The Source of Maser Emission W33C (G12.8-0.2)

TL;DR

This study reports detailed observations of maser emissions in the W33C region, revealing variable H2O and OH masers, Zeeman splitting, and magnetic fields, suggesting complex cloud dynamics including rotation, outflows, and turbulence.

Contribution

First detailed measurement of maser emissions, Zeeman splitting, and magnetic fields in W33C, indicating complex molecular cloud dynamics.

Findings

Detected variable H2O maser features across broad velocity range

Discovered OH maser emission at 1667 MHz in specific velocity range

Measured Zeeman splitting indicating magnetic fields in the region

Abstract

Results of observations of the maser sources toward the W33C region (G12.8-0.2) carried out on the 22-m radio telescope of the Pushchino Radio Astronomy Observatory in the 1.35-cm H2O line and on the Large radio telescope in Nancay (France) in the main (1665 and 1667 MHz) and satellite (1612 and 1720 MHz) OH lines are reported. Multiple, strongly variable short-lived H2O emission features were detected in a broad interval of radial velocities, from -7 to 55 km/s. OH maser emission in the 1667-MHz line was discovered in a velocity range of 35-41 km/s. Stokes parameters of maser emission in the main OH lines 1665 and 1667 MHz were measured.

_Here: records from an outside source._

Approximate values from a learned model for materials that may not exist (not first-principles results):

| compound | functional | remark | V_t shift [V] |
|---|---|---|---|
| amorphous SiO2/HfO2 with an oxide layer of 75% Dy and 25% In | ML-r2SCAN | a learned potential made the glass; this method failed a lab check; the HfO2 is largely crystalline | -0.316 |
| a-SiO2/(In,Bi)O_x/a-HfO2 (In:Bi = 75:25 in the interlayer) | ML-r2SCAN | a learned potential made the glass; this method failed a lab check; the HfO2 is largely crystalline | -0.348 |
| a-SiO2/(La,Hg)O_x/a-HfO2 (La:Hg = 75:25 in the interlayer) | ML-r2SCAN | a learned potential made the glass; this method failed a lab check; the HfO2 is largely crystalline | -0.783 |
| amorphous SiO2/HfO2 with an oxide layer of 75% Lu and 25% Yb | ML-r2SCAN | a learned potential made the glass; this method failed a lab check; the HfO2 is largely crystalline | -0.256 |
| amorphous SiO2/HfO2 with an oxide layer of 75% Tb and 25% La | ML-r2SCAN | a learned potential made the glass; this method failed a lab check; the HfO2 is largely crystalline | -0.477 |
| amorphous SiO2/HfO2 with an oxide layer of 75% Yb and 25% Lu | ML-r2SCAN | a learned potential made the glass; this method failed a lab check; the HfO2 is largely crystalline | -0.262 |
| a-SiO2/(Ce,Be)O_x/a-HfO2 (Ce:Be = 75:25 in the interlayer) | ML-r2SCAN | a learned potential made the glass; this method failed a lab check; the HfO2 is largely crystalline | -0.424 |
| a-SiO2/(Ce,In)O_x/a-HfO2 (Ce:In = 50:50 in the interlayer) | ML-r2SCAN | a learned potential made the glass; this method failed a lab check; the HfO2 is largely crystalline | -0.341 |
| amorphous SiO2/HfO2 with an oxide layer of 75% Ga and 25% Ba | ML-r2SCAN | a learned potential made the glass; this method failed a lab check; the HfO2 is largely crystalline | -0.409 |
| amorphous SiO2/HfO2 with an oxide layer of Te, at 10.9×10¹⁴ cations/cm² | ML-r2SCAN | a learned potential made the glass; this method failed a lab check; the HfO2 is largely crystalline | -0.913 |
| amorphous SiO2/HfO2 with an oxide layer of Ti, at 3.6×10¹⁴ cations/cm² | ML-r2SCAN | a learned potential made the glass; this method failed a lab check; the HfO2 is largely crystalline | -0.090 |
| a-SiO2/(Nb,Sm)O_x/a-HfO2 (Nb:Sm = 50:50 in the interlayer) | ML-r2SCAN | a learned potential made the glass; this method failed a lab check; the HfO2 is largely crystalline | -0.253 |
| a-SiO2/(Sn,Zr)O_x/a-HfO2 (Sn:Zr = 75:25 in the interlayer) | ML-r2SCAN | a learned potential made the glass; this method failed a lab check; the HfO2 is largely crystalline | -0.057 |
| a-SiO2/(Al,Y)O_x/a-HfO2 (Al:Y = 75:25 in the interlayer) | ML-r2SCAN | a learned potential made the glass; this method failed a lab check; the HfO2 is largely crystalline | -0.021 |
| a-SiO2/(Ca,Ce)O_x/a-HfO2 (Ca:Ce = 75:25 in the interlayer) | ML-r2SCAN | a learned potential made the glass; this method failed a lab check; the HfO2 is largely crystalline | -0.752 |
| a-SiO2/(V,Nb)O_x/a-HfO2 (V:Nb = 50:50 in the interlayer) | ML-r2SCAN | a learned potential made the glass; this method failed a lab check; the HfO2 is largely crystalline | -0.266 |
| a-SiO2/a-HfO2 interface with RbO_x interlayer | ML-r2SCAN | a learned potential made the glass; this method failed a lab check; the HfO2 is largely crystalline | -2.192 |
| amorphous SiO2/HfO2 with an oxide layer of 75% Tl and 25% Sr | ML-r2SCAN | a learned potential made the glass; this method failed a lab check; the HfO2 is largely crystalline | -1.179 |
| a-SiO2/(Ge,Dy)O_x/a-HfO2 (Ge:Dy = 50:50 in the interlayer) | ML-r2SCAN | a learned potential made the glass; this method failed a lab check; the HfO2 is largely crystalline | -0.198 |
| a-SiO2/(Be,Ge)O_x/a-HfO2 (Be:Ge = 75:25 in the interlayer) | ML-r2SCAN | a learned potential made the glass; this method failed a lab check; the HfO2 is largely crystalline | 0.133 |
| a-SiO2/a-HfO2 interface with PoO_x interlayer | ML-r2SCAN | a learned potential made the glass; this method failed a lab check; the HfO2 is largely crystalline | -0.844 |
| a-SiO2/(Nd,Ce)O_x/a-HfO2 (Nd:Ce = 75:25 in the interlayer) | ML-r2SCAN | a learned potential made the glass; this method failed a lab check; the HfO2 is largely crystalline | -0.537 |
| a-SiO2/(Nb,Hg)O_x/a-HfO2 (Nb:Hg = 75:25 in the interlayer) | ML-r2SCAN | a learned potential made the glass; this method failed a lab check; the HfO2 is largely crystalline | -0.482 |
| a-SiO2/(Pm,Ca)O_x/a-HfO2 (Pm:Ca = 75:25 in the interlayer) | ML-r2SCAN | a learned potential made the glass; this method failed a lab check; the HfO2 is largely crystalline | -0.666 |
| a-SiO2/(Ga,Tl)O_x/a-HfO2 (Ga:Tl = 50:50 in the interlayer) | ML-r2SCAN | a learned potential made the glass; this method failed a lab check; the HfO2 is largely crystalline | -0.747 |
| (Be,Nb)O_x-inserted amorphous SiO2/HfO2 at a cation dose of 3.6×10¹⁴ cm⁻² (50% Be, 50% Nb) | ML-r2SCAN | a learned potential made the glass; this method failed a lab check; the HfO2 is largely crystalline | -0.029 |
| a-SiO2/(Te,Be)O_x/a-HfO2 (Te:Be = 75:25 in the interlayer) | ML-r2SCAN | a learned potential made the glass; this method failed a lab check; the HfO2 is largely crystalline | -0.705 |
| a-SiO2/(Sm,Sc)O_x/a-HfO2 (Sm:Sc = 75:25 in the interlayer) | ML-r2SCAN | a learned potential made the glass; this method failed a lab check; the HfO2 is largely crystalline | -0.424 |
| amorphous SiO2/HfO2 with an oxide layer of 50% Ho and 50% Zr | ML-r2SCAN | a learned potential made the glass; this method failed a lab check; the HfO2 is largely crystalline | -0.209 |
| a-SiO2/(La,Tm)O_x/a-HfO2 (La:Tm = 50:50 in the interlayer) | ML-r2SCAN | a learned potential made the glass; this method failed a lab check; the HfO2 is largely crystalline | -0.456 |
| a-SiO2/(Y,Ra)O_x/a-HfO2 (Y:Ra = 75:25 in the interlayer) | ML-r2SCAN | a learned potential made the glass; this method failed a lab check; the HfO2 is largely crystalline | -0.636 |
| a-SiO2/(Ga,Ca)O_x/a-HfO2 (Ga:Ca = 75:25 in the interlayer) | ML-r2SCAN | a learned potential made the glass; this method failed a lab check; the HfO2 is largely crystalline | -0.215 |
Crystal; Functional; Remark; Interfacial work of separation [J m⁻²]
Pm-3m LaPb3(110) on F-43m InSb(100); ML-r2SCAN+rVV10; this method failed a lab check; 1.19
MoSi2(110) on hexagonal MoTe2(0001); ML-r2SCAN+rVV10; this method failed a lab check; 0.84
TiO(20-1) on Tl(0001); ML-r2SCAN+rVV10; this method failed a lab check; 1.33
CdAs2(100) on CuGaSe2(110), coincidence cell 2; ML-r2SCAN+rVV10; this method failed a lab check; 0.58
Ni2Ge(001) on Bi3Se4(0001); ML-r2SCAN+rVV10; this method failed a lab check; 1.62
YB6(110) on TiC(100); ML-r2SCAN+rVV10; this method failed a lab check; 2.54
C2/m CoGe(100) on Pna21 CdSiN2(120); ML-r2SCAN+rVV10; this method failed a lab check; 2.24
P-4m2 InGaAs2(001) [zincblende (100)] on I4/mmm Ca4As2O(001); ML-r2SCAN+rVV10; this method failed a lab check; 1.05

Output of a DFT surrogate for real and hypothetical materials.

Calculations on the (12-32) surface of Pt3Ga2 [R-3, #148] with ML-DFT (r2SCAN) yield a workfunction of 5.0 eV.

With ML-DFT (r2SCAN), we obtain for the (112) surface of LiDy2Pd2 [Immm, #71] a workfunction of 3.3 eV.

Compound  Symmetry  Functional  Result
Sr₂HfMg₃Ni₂O₁₀  P1  ML-HSE06, on the structure from r2SCAN  HSE06 electronic dielectric constant 4.5
strontium tellurate  Pbcn  ML-r²SCAN  optical permittivity ε_opt 3.1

Zeeman splitting was detected in the 1665-MHz line at 33.4 and 39.4 km/s and in the 1667 MHz line only at 39.4 km/s. The magnetic field intensity was estimated. A appreciable variability of Zeeman splitting components was observed at 39 and 39.8 km/s in both main lines. The extended spectrum and fast variability of the H2O maser emission together with the variability of the Zeeman splitting components in the main OH lines can be due to the composite clumpy structure of the molecular cloud and to the presence in it of large-scale rotation and bipolar outflow as well as of turbulent motions of material.